Get access to a dataset

The first step to download data from Big Picture is to get access to the dataset the user is interested in. This can be done by visiting REMS here. Log in, choose the datasets of interest and add them to the cart. After that, the user can apply for access, fill in the form and send the application. The user needs to wait for approval from the data access committee (DAC) and after it has been approved the user can download the datasets.

Preparation for downloading data

Download configuration file

Before downloading the data, the user needs to download the configuration file by logging in here. Follow the dialogue to get authenticated and then click on Download inbox s3cmd credentials to download the configuration file named s3cmd.conf.

Install the sda-cli tool

Follow the guidelines here to install the sda-cli tool.

Generate the public and secret key

The initial step involves creating a crypt4gh keypair using the sda-cli:

./sda-cli createKey <keypair_name>

where <keypair_name> is the base name of the key files. The above command will create two key files named keypair_name.pub.pem and keypair_name.sec.pem. The public key (pub) will be used alongside with sda-cli and will be used by the system for encryption of the files before downloading, while the private one (sec) will be used by the requester for decrypting the files after downloading.

Check access

After the user has been granted access to the dataset, the user can check access to the dataset by listing the datasets and their files using the sda-cli. For listing the datasets that the user has access to, the user needs to run:

./sda-cli list -config s3cmd.conf --datasets --url https://download.bp.nbis.se (--bytes)

For listing the files of a specific dataset, the user needs to run:

./sda-cli list -config s3cmd.conf -dataset <DatasetID> --url https://download.bp.nbis.se (--bytes)

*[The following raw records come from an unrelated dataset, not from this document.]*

DFT results

Compound & Space group & Case & Method & Remark & Result & lab value \\
\hline
C2 Ge2 Mo3 Ti1 & P3m1 & keeping the Nb3TiC2Ge2 lattice & HSE03 & doubtful & density of states within about 0.2 eV of the Fermi level 0.382 states/eV per atom & - \\
I6 Ir1 Li1 Rb2 & P-3m1 & at 1 gigapascals & RS-DDH & - & calculated band gap 3.25 eV & - \\
Ag1 La1 Sn1 & F-43m & - & r²SCAN & - & density 7.150 g/cm³; mean distance to the nearest neighbour 3.021 Å; lattice constant a 6.976 Å; mean distance from the Ag site to its 8 nearest neighbours 3.021 Å & - \\
Ge2 S2 Sb2 Te3 & R3m & - & r2SCAN+rVV10 & - & volume 27.3 Å³/atom & - \\
Ga1 O1 S2 Sb1 & P4/nmm & - & r2SCAN+D3(BJ) & - & density of states within about 0.2 eV of the Fermi level 0.138 states/eV per atom & - \\
B4 Ca1 Sc1 & P6/mmm & - & HSEsol+SOC & - & calculated band gap 0.00 eV & - \\
Ag2 Cd1 Se4 Si1 & I-42m & under uniaxial strain of +1% in the [001] direction, other dimensions fixed & B3LYP+SOC & - & lowest optical phonon at the zone centre (negative if imaginary) 37.87 cm⁻¹ & - \\
Mo1 N2 Zr1 & Pmmn & - & r2SCAN+D3(BJ) & - & formation energy -1.15 eV/atom & - \\
ordered KNaSe0.5Te0.5 & P4mm & - & SCAN & - & mean electron effective mass 0.26 m_e & - \\
Al5 Pt1 & I4/mcm & - & r²SCAN & - & density of states within about 0.4 eV of the Fermi level 0.226 states/eV per atom & - \\
Ba3 Ni1 O4 & I4/mmm & keeping the Ba3PtO4 lattice & r²SCAN & without LO-TO splitting & highest zone-center phonon frequency 524 cm-1 & - \\
ordered K0.5Li0.5TaO3 & Fm-3m & - & GGA-PBEsol & - & volume 12.4 Å³/atom & - \\
Al2 Ga1 In3 Sb6 & P31m & under biaxial strain of +1.5% in the (0001) plane & PBE0-1/3 & - & volume 32.4 Å³/atom & - \\
B1 F5 Li1 Na1 & C2/c & - & GGA-PBEsol & doubtful: the cell and its end members may not have kept one structure & energy of mixing from Li2BF5 and Na2BF5 in the I41/amd structure -1.111 meV/atom & - \\
In1 La1 Ni2 & R-3m & - & r²SCAN & - & resistivity times mean free path, ρλ (in the basal plane) 9.858 10⁻¹⁶ Ω m²; resistivity times mean free path, ρλ (along c) 23.60 10⁻¹⁶ Ω m² & - \\
Ba1 Rh2 Sn1 & R-3m & uniaxial strain ε = -0.75% along [0001] & HSE & - & volume 24.6 Å³/atom & - \\
Ba1 H1 I1 S1 & P63mc & - & r²SCAN & doubtful & hole mass (harmonic mean over directions) 2.730 m_e & - \\
Rh3PtGa2 & P2/m & +3% biaxial strain in the (001) plane & GGA-PBEsol & - & density of states within about 0.2 eV of the Fermi level 0.731 states/eV per atom; energy relative to the unstrained cell 26.70 meV/atom; mean in-plane stress, positive in tension 9.541 GPa & - \\
Pd1 Sn1 Zr1 & F-43m & - & HSE12s & - & calculated smallest direct gap 1.349 eV & - \\
CdSn2I4Br2 & C2/m & - & rVV10 & - & formation energy -0.95 eV/atom & - \\
Au1 Cu1 Ga4 La6 & I4/mmm & - & HSE & - & calculated band gap 0.00 eV & - \\
Ba1 Ir1 O6 Si1 & P312 & uniaxial strain ε = -2% along [11-20] & GGA-PBEsol & doubtful & energy relative to the unstrained cell 1.840 meV/atom; uniaxial stress, positive in tension -2.186 GPa & - \\
ordered In0.5Ga0.5SbP2 & Amm2 & - & r²SCAN & - & formation energy 0.03 eV/atom & - \\
As2 C2 Ti3 V1 & P3m1 & - & HSE12 & - & density of states within about 0.2 eV of the Fermi level 0.344 states/eV per atom & - \\
ordered Ba1.5Sr0.5AuO2I & Cm & - & MACE-MPA-0 (machine-learned potential) & - & bulk modulus 40 GPa & - \\
kesterite Ag2ZnSiS4 & - & keeping the Ag2ZnGeS4 lattice & HSE & - & calculated band gap 2.67 eV & unstrained Ag2ZnSiS4 (monoclinic, Pc): band gap = 3.28 eV (direct) \\
alpha-Ti & P63/mmc & +2% uniaxial strain along [0001], other dimensions held & GGA-PBEsol & - & density of states within about 0.2 eV of the Fermi level 1.154 states/eV per atom; mean Fermi velocity 2.652 10⁵ m/s; Drude plasma energy (mean over directions) 3.790 eV; Drude plasma energy (in the basal plane) 3.707 eV; Drude plasma energy (along c) 3.951 eV; resistivity times mean free path, ρλ (mean over directions) 11.82 10⁻¹⁶ Ω m² & unstrained Ti (P63/mmc): plasma energy = 2.52 eV (Drude fit by eye to infrared optical constants) \\
Ba1 Ca1 Cs2 Se4 Zn1 & Cm & under biaxial strain of +3% in the (010) plane & GGA-PBEsol & - & lowest optical phonon at the zone centre (negative if imaginary) 23.43 cm⁻¹; mean electronic relative permittivity 4.518; long-wavelength refractive index (mean over directions) 2.126 & - \\
Ag2O3 & Fdd2 & - & GGA-PBEsol & - & volume 12.3 Å³/atom & volume = 12.36 Å³/atom (diffraction) \\
Be4Zn2S3Se3 & P3m1 & - & r²SCAN & - & hole mass (harmonic mean over directions) 0.488 m_e & - \\
V2Mn & I4/mmm & -1.5% biaxial strain in the (110) plane, other dimensions held & HISS & - & lowest optical phonon at the zone centre (negative if imaginary) 276.8 cm⁻¹ & - \\
Nb1 Ru1 Ta2 & P4/mmm & - & r²SCAN & - & density of states within about 0.2 eV of the Fermi level 0.473 states/eV per atom; mean Fermi velocity 5.777 10⁵ m/s & - \\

where <DatasetID> is the ID of the dataset for which the user wants to list the files. The dataset ID can be found by running the previous command.

Download data

After having acquired access to the datasets, the configuration file and the sda-cli tool, the user can download the encrypted data. The user needs to provide the public key that was generated earlier, as well as the configuration file.

To download the data:

./sda-cli download -config s3cmd.conf -pubkey <public-key-file> -dataset-id <DatasetID> --url https://download.bp.nbis.se -outdir </path/to/output/directory> <filepath_1_to_download> <filepath_2_to_download> ...

where:

  • <public-key-file> is the public key file that was generated earlier (<keypair_name>.pub.pem)
  • <DatasetID> is the ID of the dataset for which the user wants to download the files
  • </path/to/output/directory> is the path to the directory where the files will be downloaded
  • <filepath_*_to_download> are the file paths of the files which can be found by listing the files of the dataset as described above

Decrypt the data

After downloading the encrypted data, the user can decrypt the files using the private key that was generated earlier by running:

./sda-cli decrypt -key <keypair_name>.sec.pem </path/to/encrypted/file>

where </path/to/encrypted/file> is the path to the encrypted file that the user wants to decrypt and <keypair_name>.sec.pem is the private key file that was generated earlier.